Linhaifeng <haifeng.lin@xxxxxxxxxx> · Mon, 16 Mar 2015 17:24:07 +0800

On 2015/3/15 16:40, Michael S. Tsirkin wrote:
> On Sun, Mar 15, 2015 at 02:50:27PM +0800, Linhaifeng wrote:
>> Hi,Michael
>>
>> I had tested the start_xmit function by the follow code found that the tx queue's state is stopped and can't send any packets anymore.
> 
> Why don't you Cc all maintainers on this email?
> Pls check the file MAINTAINERS for the full list.
> I added Cc for now.
> 

Thank you.

>>
>> static netdev_tx_t start_xmit(struct sk_buff *skb, struct net_device *dev)
>> {
>> 	... ...
>>
>>
>>         capacity = 10;	//########## test code : force to call netif_stop_queue
>>
>>         if (capacity < 2+MAX_SKB_FRAGS) {
>>                 netif_stop_queue(dev);
> 
> So you changed code to make it think we are out of capacity, now it
> stops the queue.
> 
>>
>>                 if (unlikely(!virtqueue_enable_cb_delayed(vi->svq))) {
>>                         /* More just got used, free them then recheck. */
>>                         capacity += free_old_xmit_skbs(vi);
>>                         dev_warn(&dev->dev, "free_old_xmit_skbs capacity =%d MAX_SKB_FRAGS=%d", capacity, MAX_SKB_FRAGS);
>>
>>                         capacity = 10;		//########## test code : force not to call  netif_start_queue
>>
>>                         if (capacity >= 2+MAX_SKB_FRAGS) {
>>                                 netif_start_queue(dev);
>>                                 virtqueue_disable_cb(vi->svq);
>>                         } else {
>> 				//########## OTOH if often enter this branch tx queue maybe stopped.
>> 			}
> 
> and changed it here so it won't restart queue if host consumed
> all buffers.
> unsurprisingly this makes driver not work.
> 
> 
>> 			
>>                 }
>>
>> 		//########## Should we start queue here?
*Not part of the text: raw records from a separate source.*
Simulation summary

compound & symmetry & system & method & remark & net spin moment of the cell [μB] & largest spin moment on one atom [μB] \\
\hline
AlB$_2$P$_3$ & #156 & lead substituting for aluminum (PbAl), 1/4 substitution & PBE+D3 & doubtful & 0.005 & 0.000 \\
IrS$_2$ & #62 & phosphorus substituting for sulfur (PS) (site 4 of 4), 1/32 substitution & revPBE & - & 0.962 & 0.336 \\
ordered Sc$_{0.25}$Ga$_{0.25}$Al$_{0.5}$N & #156 & zinc substituting for aluminum (ZnAl) (site 1 of 2), 1/8 substitution & DFT (PBEsol) & - & 1 & 0.252 \\
BaSr2O3 & P-3m1 & neutral O vacancy (next to 6 Sr), 24-atom cell & DFT (PBEsol) & doubtful: the moment doesn't fit the electron count, so bands are partly filled on this k-mesh & 0.667 & 0.013 \\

Compound	Symmetry	System	Theory	Remark	Result	observed
elpasolite Rb₂NaYF₆	-	-	r²SCAN	-	shear modulus 23 GPa; Young's modulus 58 GPa	-
chalcopyrite LiInTe2	I-42d	-	r2SCAN+rVV10	-	shear modulus 12 GPa; Young's modulus 30 GPa	-
MgSnF₆	R-3, #148	-	HSE	-	calculated least direct gap 7.80 eV	-
CaGa₂Ge₂	P-3m1, #164	-	r²SCAN	-	density 4.99 g/cm³; energy above competing phases 35 meV/atom; cohesive energy 3.48 eV/atom; states at Fermi level 0.15 per eV per atom	-
PtGeTe	P2₁3, #198	-	HSE06, with r2SCAN's spin-orbit correction	-	calculated band gap in the cell 0.51 eV	-
wolframite-type MgMoO₄	-	(0 1 0) surface	r²SCAN	-	ionization potential 7.2 eV	-
Zn₃BeS₄	R3m, #160	(11-20) surface	r²SCAN	-	ionization potential 6.4 eV	-
RbK(OH)₂	P2₁, #4	-	the RPA on the volume (on r2SCAN's orbitals)	-	volume by the RPA 14.72 Å³ per atom	-
ordered MgTe₀.₂Se₀.₈	I-4m2, #119	-	HSE	-	calculated band gap 2.8 eV	-
MgNi₆As₄	P-6m2, #187	-	PBEsol+DMFT at 600 K with a fixed double counting	-	magnetic ions' share of the states at the poorer edge of the gap by DMFT, taken as 0 if there is no gap or a wide band sets it 0.00 %	-
Zr₂Ir₆B	Fm-3m, #225	-	r²SCAN	-	bulk modulus 291 GPa	-
Tb₂Cr₂C₃	C2/m, #12	j: 0.48, double counting: fixed, bands: r2scan, kelvin: 600	r2SCAN+DMFT at 600 K with J = 0.48 eV and a fixed double counting	4f levels left out	magnetic ions' share of the states at the poorer edge of the gap by DMFT, taken as 0 if there is no gap or a wide band sets it 0.00 %	-
Sc₂TiN₃	I4/mmm, #139	-	r²SCAN	-	calculated band gap 0.0 eV	-
Fe4O5	Cmcm	-	r²SCAN	-	shear modulus 77 GPa; Young's modulus 205 GPa	-
Ba2MnTeO6	Fm-3m	-	r2SCAN+U	-	largest atomic moment 4.22 μB; magnetisation 0.00 T; lead of parallel spins over the best other order -31 meV per magnetic atom	ordered moment 4.34 μB (for Mn, 2.1 K, neutron powder diffraction)
Ca₃Ni₇C₂	R-3m, #166	u: 6.0, j: 0.7, double counting: fixed, bands: pbesol, kelvin: 600	PBEsol+DMFT at 600 K with U = 6 eV, J = 0.7 eV and a fixed double counting, paramagnetic	-	paramagnet's gap by DMFT 0.0 eV; mass enhancement by DMFT 1.13; electronic heat capacity coefficient γ by DMFT, per formula unit 8.4 mJ/(mol K²); paramagnet's largest lasting local moment along one axis by DMFT 0.04 μB; largest instantaneous local moment along one axis by DMFT 0.99 μB	-
Ti₄Sn	Imma, #74	(0 1 1) surface	r²SCAN	-	surface energy 1.7 J/m²	-
In2Te2S	R3m	-	r2SCAN+rVV10	-	net magnetic moment 0.0 μB per atom	-
ZrMn₆Ga₂Sn₄	P6/mmm, #191	-	r²SCAN	-	net magnetic moment 0.0 μB per atom	-
orthorhombic SiP	Cmc21	-	r2SCAN+rVV10	-	volume 21 Å³ per atom	volume 20.64 Å³/atom (293 K, diffraction)
La₃Ni₂Cu₃	Cmcm, #63	-	r²SCAN	-	shear modulus 16 GPa; Young's modulus 44 GPa	-
LiGdCl₄	I4₁/a, #88	-	r2SCAN+rVV10	the magnetic order is undecided	net magnetic moment 1.2 μB per atom	-
ZnC5PO3NH6Cl2	P21/c	-	G0W0 with spin-orbit coupling	-	calculated band gap 6.3 eV	-
Ba₂P₇Br	P2₁/m, #11	-	r²SCAN	-	shear modulus 17 GPa; Young's modulus 43 GPa	-
orthorhombic HoAlO₃	-	(1 0 0) surface	r2SCAN+U	-	surface energy 1.8 J/m²	-
Rb₂Pb₂O₃	I2₁3, #199	-	r2SCAN+rVV10	-	calculated band gap 2.0 eV	-
Mn₂Co	Imma, #74	-	r²SCAN	the magnetic order is undecided	largest atomic moment 3.45 μB; magnetisation 0.00 T; size of the spin polarisation at Fermi level 0.00 %; lead of parallel spins over the best other order -163 meV per magnetic atom	-
Si₂BP	I-42d, #122	-	r2SCAN+rVV10	-	formation energy -0.2 eV per atom	-
GaAsO₄·H₂O	P-1, #2	-	r²SCAN	-	net magnetic moment 0.0 μB per atom	-
ordered Ge₀.₅Si₀.₅O₂	P3₁21, #152	-	G0W0 with spin-orbit coupling	-	calculated band gap 8.2 eV	-
MgMnO₃ ilmenite	-	-	PBEsol+DMFT at 600 K, paramagnetic	-	largest instantaneous local moment along one axis by DMFT 3.16 μB; paramagnet's largest lasting local moment along one axis by DMFT 2.97 μB; gap of the paramagnet by DMFT 2.74 eV	-
TmNiAl₂	Cmcm, #63	-	r²SCAN	-	volume 17 Å³ per atom	-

I found that sometimes skb_xmit_done run before netif_stop_queue if this occurred the queue's state is
>> 		//########## stopped and have to reload virtio-net module to restore network.
> 
> With or without your changes?

without

> Is this the condition you describe?
> 
> 
>         if (sq->vq->num_free < 2+MAX_SKB_FRAGS) {
> 
> ---> at this point, skb_xmit_done runs. this does:
>         /* Suppress further interrupts. */
>         virtqueue_disable_cb(vq);
> 
>         /* We were probably waiting for more output buffers. */
>         netif_wake_subqueue(vi->dev, vq2txq(vq));
> --->
> 
> 
> 

Because i use vhost-user(poll mode) with virtio_net so at this time vhost
had received all packets.

>                 netif_stop_subqueue(dev, qnum);
> 
> ---> queue is now stopped
> 
>                 if (unlikely(!virtqueue_enable_cb_delayed(sq->vq))) {
> 
> ----> this re-enables interrupts, after an interrupt skb_xmit_done
> 	will run again.
> 

Before netif_stop_subqueue called vhost had received all packets so virtio_net
will never receive any skb_xmit_done.

If vhost is in poll mode should we need or not to stop tx queue?
Can i add a flag VHOST_F_POLL_MODE to support poll mode vhost(vhost-user)?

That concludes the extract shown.